In moving toward passage of the Currency Exchange Rate Oversight Reform Act, the U.S. Senate has sent the wrong signal to China, our fastest-growing export market. We have told Beijing that we alone know the true value of the dollar-yuan exchange rate and have the authority to unilaterally penalize Chinese companies for pricing their products using the official exchange rate, which is deemed to undervalue the yuan by anywhere from 12% to 50%.
One of the co-sponsors of the Reform Act, Sen. Olympia Snowe (R-Maine), asserts that “China’s currency manipulation has been among the greatest impediments to our manufacturing sector.” Yet the Treasury Department has never labeled China a “currency manipulator,” and the term never appears in the Act. In fact, in real terms (after adjusting for inflation), the yuan has been appreciating by about 10% against the dollar this year. And there is little evidence that a stronger yuan would reduce the U.S. trade deficit with China or improve the jobs picture.
In promoting the Act, Sen. Snowe argued, “If there were ever a moment to empower our work force when it comes to competing in the global economy, that time is now.” Similar rhetoric has come from other key sponsors such as Sens. Sherrod Brown (D-Ohio), Charles E. Schumer (D-N.Y.), and Lindsey Graham (R-S.C.).
[T]here is little evidence that a stronger yuan would reduce the U.S. trade deficit with China or improve the jobs picture.
None of those protectionist senators mention that the dismal U.S. job picture is due primarily to our own policy mistakes, including excessive regulations, high taxes on capital, uncertainty due to the lack of transparent fiscal and monetary policy rules, labor laws that favor unions and substantially increase labor costs, and runaway government spending that slows economic growth and job creation.
Blaming China for our woes is politically attractive but dangerous. Since 1978, China has greatly liberalized its economy and is now the second largest trading nation in the world. U.S. consumers have benefited from lower prices and more choices than if China had followed the path of state monopoly.

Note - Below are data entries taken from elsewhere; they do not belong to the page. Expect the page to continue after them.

# A fitted model's guesses (not calculations)

## CaZn₃Mo₄O₁₆ (I4₁32, #214)
ML-r2SCAN results
bulk modulus: 68 GPa

## Ba₂LaScGaCoO₈ (P2₁2₁2₁, #19)
ML-HSE06 results
electronic permittivity: 4.27

## MgRhIrSn (F4̄3m, #216)
ML-r²SCAN, from the Fermi surface results
mean plasma frequency: 4.59 eV

## amorphous HfO₂ with a crystalline Hf₃TiC₄ overlayer
ML-r2SCAN results
remark: a learned potential made the glass
unrelaxed work of separation: 1.95 J/m²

Estimates, from a fitted model

# ML-estimated Debye characteristic temperature [kelvins]; ML-estimated tensile modulus [GPa]
YB<sub>2</sub>Zr<sub>3</sub> | 366 150
Zn<sub>3</sub>V<sub>2</sub>CaH<sub>2</sub>O<sub>10</sub> | 426 100
Cr1.94Fe0.06GeC [P63/mmc] | 481 220
Ni0.64Co0.36S2 [Pa-3] | 430 140
InTaTe<sub>2</sub> | 145 48
HfRhSi | 341 260
CeHf2 | 166 72
Fe<sub>0.5</sub>Ge<sub>3.9</sub>Nb<sub>20.4</sub>Ru<sub>5.2</sub> [P4<sub>2</sub>/mnm] | 408 260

* Ca3Sn2O7 (space group I4/mmm): ML-r²SCAN ε(0) 32.2
* ReVF6 (space group R-3): ML-r2SCAN+U and HSE06 ε(0) 4.84
* CeSnPt2O8 (space group P63): ML-r²SCAN ε(0) 17.1
* GaGePSe (space group P3m1): ML-r2SCAN and r2SCAN+rVV10 ε(0) 10.0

Output of a DFT surrogate for real and hypothetical materials

Formula	Method	Remark	Density ρ [g cm⁻³]
amorphous Zn76Ga15K9 oxide	ML-r²SCAN+rVV10	a learned potential made the glass	5.2
amorphous (In2O3)0.583(Ga2O3)0.157(SnO2)0.191(TiO2)0.07	ML-r²SCAN+rVV10	a learned potential made the glass	6.5
amorphous Si53Al47 oxynitride with 16% N	ML-r²SCAN+rVV10	a learned potential made the glass	2.8
amorphous (ZnO)0.5(SiO2)0.5	ML-r²SCAN+rVV10	a learned potential made the glass	3.6
amorphous Te69Se31	ML-r²SCAN+rVV10	a learned potential made the glass	5.4
amorphous La47Al30Fe23 oxide	ML-r²SCAN+rVV10	a learned potential made the glass	5.3
amorphous Al65B22Zr13 oxynitride with 44% N	ML-r²SCAN+rVV10	a learned potential made the glass	3.3
amorphous Bi17As26Te44Se13	ML-r²SCAN+rVV10	a learned potential made the glass	5.7
amorphous Si0.51Zr0.19Al0.2B0.1O1.439N0.274	ML-r²SCAN+rVV10	a learned potential made the glass	3.1
amorphous W93Ta7	ML-DFT (r2SCAN)	a learned potential made the glass	16.6
amorphous Si50Sn37Co13 oxide	ML-r²SCAN+rVV10	a learned potential made the glass	4.0
amorphous B52Y26Co22 oxide	ML-r²SCAN+rVV10	a learned potential made the glass	3.8
amorphous (TiO2)0.621(SiO2)0.326(Al2O3)0.053	ML-r²SCAN+rVV10	a learned potential made the glass	3.2
amorphous Si68Al32 oxynitride with 76% N	ML-r²SCAN+rVV10	a learned potential made the glass	3.0
amorphous Fe71La15B6P8	ML-DFT (r2SCAN)	a learned potential made the glass	6.8
amorphous Si₁₉.₂Ca₁₁.₅Al₇.₇O₆₁.₅	ML-r²SCAN+rVV10	a learned potential made the glass	2.7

Estimates, from a fitted model

# ML-estimated bulk modulus [GPa]
GdInSc: 60
Mg0.215Fe0.2286Mn0.5334O: 145
ClH2LiO5: 25.5
CsRu2Sb2: 38.4
Cl8GeHf: 10.1
Pnma RbAlH4: 9.9
FeP2S4: 30.3
Cd0.5Ca0.5O2H0.24: 81
CeMn0.8In12Co3.2: 75
Ba6SrCl3F11: 52
CeTe1.83Au0.02: 58
AgCs3S2: 16.7
Pd2Y: 127
Al0.0294Mn0.9506Mg0.01Ca0.01CO3: 112
Mg3Se4: 46.0
Eu2Hf2O7: 180
Cr0.5Ni0.5: 190
KBr0.15Cl2.85: 11.6
Bi12Rh4V: 63
Ag6Ge3Pr2: 85
Cmc21 Sr3H14S3N2O16: 36.0
Mg0.38Fe0.62O: 156
P312 BiTiCaO6: 103
EuGe3Re: 92
Sr0.99Eu0.01Rh2: 116
AsClO2: 17.0
P4/mmm CoGe5Ir: 143
Al10Co2Yb: 100
Br3Rb: 8.1
Ce3Fe3Sb7: 77
Pb3Mn0.7Cu0.3Nb2O9: 97
Fm-3m Ni0.06Co0.94: 183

In the process of globalization some U.S. manufacturers have been harmed and jobs have been lost. However, other factors such as high union labor costs, technological changes and shifts in consumer preferences have been important determinants of what jobs were created and destroyed. Treating currency “manipulation” as an actionable subsidy under U.S. trade law opens a Pandora’s Box to further politicize U.S.-China trade.
Under the Reform Act, the U.S. Secretary of the Treasury must report to Congress biannually and identify for “priority action” any country that has a “fundamentally misaligned currency” as indicated by a sustained accumulation of foreign exchange reserves, among other factors. China, with more than $3 trillion in foreign exchange reserves, is the prime target of the legislation.
The real intent of the Act is to penalize China for its large bilateral trade surplus with the U.S., which is assumed to be the result of an undervalued yuan. The truth is that the trade surplus is due to many factors. A trade surplus merely reflects an excess of saving over investment in China. The purpose of trade is to increase wealth, not to increase jobs.
If China wants to peg its currency to the dollar at an artificially low rate and accumulate reserves in the form of U.S. public debt, we should thank China for providing us with more consumption opportunities and keeping U.S. interest rates lower than they would otherwise be.
One of the unforeseen consequences of China’s willingness to accumulate reserves, stemming from undervaluing the yuan, is that the Chinese people have been forced to forego current consumption and a higher standard of living by diverting savings to finance U.S. deficit spending — allowing the federal government to expand.
Narrowly focusing on the trade balance and the exchange rate diverts attention from a far more important issue — China’s capital controls. Although the yuan is convertible on the trade account, it is not freely convertible for financial transactions. The Reform Act does not address that issue. Implying that China is cheating by manipulating its exchange rate, the Act will injure U.S.-China relations.
The good news is that the Act will almost certainly not be passed by the U.S. House of Representatives, although a similar bill passed the House last year when the Democrats had the majority. Moreover, making undervalued currencies an actionable subsidy is unlikely to be compliant with World Trade Organization rules.
China is currently designated a “nonmarket economy.” Until 2007, countervailing duties could not be used against China. Rather, anti-dumping methodology was used to determine if China was selling in the U.S. market at “unfair” prices. That methodology is highly flawed and needs reform. Introducing yet another complicating factor — “fundamentally misaligned currencies” — to the formula would enrich trade lawyers and keep bureaucrats employed, but only at the expense of wealth creation and free trade.
The U.S. should use the Strategic and Economic Dialogue to promote trade and investment liberalization, and recognize that it is in China’s own interest to allow greater exchange-rate flexibility. It does not make sense for a capital-poor country like China to be a net exporter of capital and hold billions of dollars of U.S. government debt.
Washington should welcome Chinese direct investment that does not affect national security and welcome the opportunity to trade with China. Engagement, not destructive protectionism (under the guise of saving American jobs), is the only path to peaceful development.